Determining Slot Clearance Horizontal Outer Tube

With the hanging rudders, a slot is cut on the outer tube to allow for the swing of the pedal arm that is attached to the inner tube. The challenge here is that if the slot is too long, it will weaken the outer tube, thus the infamous 'twisting' of the rudder tubing. On the other hand, if the slot is too short, it will limit the pedal arm movements in the event more brake travel is needed. 

 

Based on my calculations in Chapter 16 - Section 6, my pedal swing is -17.5o to +17.5o. To verify my calculations with the actual part, I lay the entire rudder pedal set upside down on the work bench nicely. I made two (2) wood templates with angles drawn - radiating from the center of the outer tube as shown. Now I can move the pedal arms back and forth - while I can lengthen the slot (or narrow down the pedal arm) a bit at a time. When I was done, I have ~1/8" clearance on each side of the pedal arm - which equate to additional rudder swing if needed or possible.

 

 

 

 

 

 

Here's another view of the slot length and clearance...

 

The 1/8" clearance turned out OK. It allowed me to lengthen or shorten the turnbuckle and/or the master cylinder contact point. Thus, providing fine adjustments for activation points for both the rudders and brake cylinders.  

  

  

 

 

 

 

 

 

 

 

 

Master Cylinder Attach Hard Points

Since my master cylinders are mounted on both sides of NG-30, their hard point locations are somewhat obvious.
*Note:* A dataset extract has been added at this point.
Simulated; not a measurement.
{"reaction": "WO2Et2 → WO2Et + Et", "what": "Loss of Et from diethyldioxotungsten as a radical, in the gas", "ligands": {"Et": "ethyl"}, "about": "Each species is calculated as one uncharged molecule in vacuum, in its lowest form found, whatever its form in a real solid, liquid or vapour. Molecules are chosen to fill series, and some have never been made.", "series": ["Loss of Et from MO2Et2 as a radical, in the gas", "Loss of X from WO2X2 as a radical, in the gas"], "method": {"program": "The DFT code, in Gaussian basis sets, with all electrons and scalar relativity (X2C).", "structures": "Shapes, conformers and spins were searched with the learned potential OrbMol-v2. The lowest few of each spin were then relaxed in PBE0-D3(BJ), which also gave the harmonic vibrations. That used x2c-TZVPPall on C and H, and the energies' basis on other atoms.", "energies": "Single points on those structures, each with a search for lower electronic states, in x2c-TZVPPall (quadruple zeta from K on) with added diffuse functions, and with no counterpoise correction. Open shells are unrestricted, and so is a singlet where that lowers it. Each species has the spin that is lowest in ωB97M-V, which is the main method. ωB97M(2) is a double hybrid. Its second-order term can fail badly for a partly filled d shell, above all in the first row.", "CCSD(T)": "On restricted Hartree–Fock orbitals, in x2c-TZVPPall, plus MP2's change on going to x2c-QZVPPall with added diffuse functions. Hf to Hg instead have cc-pwCVTZ-PP and cc-pwCVQZ-PP, with core potentials. The valence is correlated, with any shells just under it, and the rest is frozen. It isn't extrapolated to a complete basis.", "thermal_terms": "An ideal gas at 1 bar, of rigid rotors with PBE0-D3(BJ)'s unscaled harmonic vibrations. The entropy of modes under about 100 cm⁻¹ is damped by Grimme's formula. Only one conformer counts, so entropies and free energies of floppy molecules are rough. All the methods share these terms, and the spin–orbit shift.", "charges_and_bond_orders": "Intrinsic charges and spin populations come from the DFT code's own form of intrinsic atomic orbitals, and bond orders are Wiberg–Mayer indices in similar orbitals.", "spin_orbit_coupling": "Its shift is that of self-consistent two-component PBE0, in a triple-zeta basis with spin–orbit core potentials on heavy atoms. A light degenerate radical has its first-order lowering instead, and a free F, Cl or Br atom has its hydride's shift plus that lowering (an atom's from the DFT code's built-in PBE atom)."}, "check_against_measurements": "On 30 measured transition metals' bond enthalpies (nearly all to F, Cl or methyl, and none of them to Zr or Hf), ωB97M-V is off by a mean of 18 kJ/mol (4.8%), and passes the marks that were set beforehand. Its changes between like molecules are 23% off, and 47 of the 49 clear ones have the right sign. The other methods' mean errors are PBE0-D3(BJ) 3.7%, r²SCAN-D4 6.2%, ωB97M(2) 5.3%, CCSD(T) 3.8% on 25. CCSD(T)'s leaves out 1 case with a free Cu atom or opposed spins, withheld by a rule made after this check showed that such values can be far off.", "check_of_the_search": "Of 139 random reactions that were searched again, with 2.5 times the effort and other random starts, 0 of 263 species and 2 of 32 saddles came out over 4 kJ/mol lower. The largest fall in a barrier was 41 kJ/mol (13%). The reaction enthalpies moved by a mean of 0.1 kJ/mol (0.04%). That leaves out 1 whose repeat hadn't ended.", "products_less_reactants": {"enthalpy_at_298_K_kJ_per_mol": {"ωB97M-V": 307.3, "PBE0-D3(BJ)": 302.1, "r²SCAN-D4": 291.4, "ωB97M(2)": 315.7, "CCSD(T)": 309.9}, "agreement": "The 5 values agree on its sign. They span 24 kJ/mol, or 8% of ωB97M-V's.", "its_parts_kJ_per_mol": {"ωB97M-V electronic energy": 320.2, "spin–orbit shift": 0.9, "PBE0-D3(BJ) zero-point energy": -15.7, "heating to 298 K": 1.9}, "PBE0-D3(BJ)_entropy_at_298_K_J_per_mol_K": 180, "ωB97M-V_Gibbs_energy_at_1_bar_kJ_per_mol": {"298 K": 254, "500 K": 216, "700 K": 178}, "D3(BJ)_dispersion's_part_of_PBE0's_value_kJ_per_mol": 13.3}, "the_broken_bond_in_PBE0-D3(BJ)": {"ligand": "Et", "distances_Å": {"W–C": 2.105}, "bond_order": 0.83, "relaxed_force_constant_N_per_m": 243, "ligand's_intrinsic_charge_e": -0.28, "ligand's_Bader_charge_e": -0.36, "electronic_energy_to_part_the_unrelaxed_fragments_kJ_per_mol": 368, "their_relaxation_afterwards_kJ_per_mol": {"the rest": -21, "the ligand": -32}}, "ceilings_on_the_rate": {"method": "A rough ceiling, as no path was searched: the equilibrium constant, times the rate at which the two products would rejoin if every collision of hard spheres 5 Å across did so, and at most kT/h. A barrier to rejoining, a change of spin or the need to line up makes the real rate lower, perhaps by powers of ten. It's the forward rate alone, in the high-pressure limit, so a small molecule at a reactor's pressure can be far slower, and a surface far faster. The rates aren't checked against measurements, and an error of 10 kJ/mol changes one 8-fold at 300 °C. The methods share their entropies, whose error can be tenfold too, and isn't in the spread.", "200 °C": {"log10_of_the_rate_per_s": {"ωB97M-V": -14.5, "PBE0-D3(BJ)": -13.9, "r²SCAN-D4": -12.7, "ωB97M(2)": -15.4, "CCSD(T)": -14.8}, "spread_across_methods_in_powers_of_ten": 2.7, "in_ωB97M-V": {"set_by": "the products' parting", "ΔH_kJ_per_mol": 306, "log10_of_the_prefactor_of_exp(−ΔH/RT)_per_s": 19.3}}, "300 °C": {"log10_of_the_rate_per_s": {"ωB97M-V": -8.6, "PBE0-D3(BJ)": -8.1, "r²SCAN-D4": -7.1, "ωB97M(2)": -9.3, "CCSD(T)": -8.8}, "spread_across_methods_in_powers_of_ten": 2.2, "in_ωB97M-V": {"set_by": "the products' parting", "ΔH_kJ_per_mol": 305, "log10_of_the_prefactor_of_exp(−ΔH/RT)_per_s": 19.3}}, "400 °C": {"log10_of_the_rate_per_s": {"ωB97M-V": -4.4, "PBE0-D3(BJ)": -4.0, "r²SCAN-D4": -3.2, "ωB97M(2)": -5.0, "CCSD(T)": -4.6}, "spread_across_methods_in_powers_of_ten": 1.9, "in_ωB97M-V": {"set_by": "the products' parting", "ΔH_kJ_per_mol": 304, "log10_of_the_prefactor_of_exp(−ΔH/RT)_per_s": 19.2}}}, "species": [{"species": "WO2Et2", "name": "diethyldioxotungsten", "formula": "C4H10O2W", "spin": "singlet", "starts_relaxed": {"by the learned potential": 32, "by DFT, until clearly higher": 3}, "in_PBE0-D3(BJ)": {"bonds_to_the_centre": [{"ligand": "O", "count": 2, "distances_Å": {"W–O": 1.698}, "bond_order": 1.84, "relaxed_force_constant_N_per_m": 895, "ligand's_intrinsic_charge_e": -0.59}, {"ligand": "Et", "count": 2, "distances_Å": {"W–C": 2.105}, "bond_order": 0.83, "relaxed_force_constant_N_per_m": 243, "ligand's_intrinsic_charge_e": -0.28}], "angles_degrees": {"C–W–C": [112], "C–W–O": [108, 109], "O–W–O": [111]}, "centre's_charge_e": {"intrinsic": 1.73, "Bader": 2.56}, "dipole_moment_D": 4.42, "highest_filled_level_eV": -8.12, "orbital_gap_eV": 5.94, "zero_point_energy_kJ_per_mol": 354.5, "entropy_at_298_K_J_per_mol_K": 427, "strongest_harmonic_infrared_bands_[cm⁻¹,km/mol]": [[551, 45], [1003, 56], [1015, 154], [1056, 102], [3035, 54]], "atoms_Å": "W 0.000 0.000 0.000; O 1.373 -0.262 0.964; O 0.081 1.519 -0.754; C -1.426 -1.360 -2.235; C -0.083 -1.465 -1.509; H -2.277 -1.429 -1.551; H -1.544 -2.169 -2.960; H -1.514 -0.417 -2.777; H 0.036 -2.441 -1.023; H 0.752 -1.358 -2.205; C -1.894 -1.497 1.749; C -1.690 -0.064 1.253; H -1.969 -2.217 0.928; H -1.073 -1.817 2.393; H -2.818 -1.586 2.325; H -1.584 0.633 2.088; H -2.547 0.283 0.662"}}, {"species": "WO2Et", "name": "ethyldioxotungsten", "formula": "C2H5O2W", "spin": "doublet", "⟨S²⟩_in_ωB97M-V": 0.754, "starts_relaxed": {"by the learned potential": 24, "by DFT, until clearly higher": 1}, "in_PBE0-D3(BJ)": {"bonds_to_the_centre": [{"ligand": "O", "count": 2, "distances_Å": {"W–O": 1.702}, "bond_order": 1.83, "relaxed_force_constant_N_per_m": 869, "ligand's_intrinsic_charge_e": -0.61}, {"ligand": "Et", "count": 1, "distances_Å": {"W–C": 2.1}, "bond_order": 0.79, "relaxed_force_constant_N_per_m": 256, "ligand's_intrinsic_charge_e": -0.23}], "angles_degrees": {"C–W–O": [112], "O–W–O": [114]}, "centre's_charge_e": {"intrinsic": 1.46, "Bader": 2.21}, "centre's_intrinsic_spin_population": 0.97, "dipole_moment_D": 5.75, "highest_filled_level_eV": -6.61, "orbital_gap_eV": 3.71, "zero_point_energy_kJ_per_mol": 183.0, "entropy_at_298_K_J_per_mol_K": 351, "strongest_harmonic_infrared_bands_[cm⁻¹,km/mol]": [[994, 232], [1048, 92], [1428, 10], [1594, 12], [2350, 19]], "atoms_Å": "W 0.000 0.000 0.000; O 0.669 1.028 -1.180; O -1.572 -0.538 -0.367; C 1.333 -0.935 1.861; C 1.288 -1.583 0.495; H 0.684 0.028 1.935; H 0.907 -1.536 2.662; H 2.310 -0.551 2.148; H 0.833 -2.569 0.485; H 2.240 -1.586 -0.028"}}, {"species": "Et", "name": "ethyl radical", "formula": "C2H5", "smiles": "[CH2]C", "spin": "doublet", "⟨S²⟩_in_ωB97M-V": 0.753}], "run_times": ["search over shapes, conformers and spins, with the learned potential OrbMol-v2, 3 runs (7 to 17 atoms): 14 to 99 s each on 4 vCPUs (AMD EPYC, Intel Xeon).", "PBE0-D3(BJ) relaxations and vibrations, in the DFT code (17 atoms): 436 s on 8 vCPUs (AMD EPYC).", "single points in four functionals, with PBE0's charges and bond orders, in the DFT code (17 atoms): 168 s on 8 vCPUs (AMD EPYC).", "PBE0-D3(BJ) relaxations and vibrations, in the DFT code, 2 runs (7 to 10 atoms): 20 to 549 s each on 4 vCPUs (AMD EPYC).", "single points in four functionals, with PBE0's charges and bond orders, in the DFT code, 2 runs (7 to 10 atoms): 19 to 157 s each on 4 vCPUs (AMD EPYC).", "PBE0 single points without and with spin–orbit coupling, in the DFT code (17 atoms): 20 s on 8 vCPUs (AMD EPYC).", "CCSD(T) in a triple-zeta basis, and MP2 in a quadruple-zeta one, in the DFT code, 2 runs (10 to 17 atoms): 375 to 463 s each on 16 vCPUs (AMD EPYC).", "PBE0 single points without and with spin–orbit coupling, in the DFT code, 2 runs (7 to 10 atoms): 6 to 34 s each on 4 vCPUs (AMD EPYC).", "CCSD(T) in a triple-zeta basis, and MP2 in a quadruple-zeta one, in the DFT code (7 atoms): 9 s on 4 vCPUs (AMD EPYC).", "PBE0-D3(BJ) single points of the two unrelaxed fragments, in the DFT code (10 atoms): 16 s on 4 vCPUs (AMD EPYC)."]}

The only unknown is its height position.

 

I decided to build up a foam/glass 'faceplate' and glassed it against F-5 as shown. Note that the initial 'faceplate' was a bit wide (vertically) such that I can test out the optimal position of the attach points. In addition, I made a 45o support for the face plate.

 

 

 

 

 

 

 

 

 

 

Once I figured out the optimal location (minimum push force) of the attach point, I trimmed the faceplate size to minimum. In addition, I just did not like the looks of the 45o glass support for the face plate (above picture) and decided to replace it with an angle bracket as shown.

 

 

 

 

 

 

 

 

After glassing the angle support, the master cylinders are re-mounted. The only thing I need to add is the reservoirs.

 

 

 

 

 

 

 

 

 

I disassembled the unit, took it to an aircraft welding shop and tig welded the rudder pedal arms onto the hanging tubes - being very careful with its alignment and positions. With all the jigging and welding, it took about 30 minutes. I took it home, cleaned off the weld marks with Scott Bright and painted it silver. With the turnbuckle taut, I can bring the foot pedal quite a ways back - for the shorter pilots...

 

Between the turnbuckle and the threaded post of the master cylinder, I got a relative range for positioning the rudder pedals.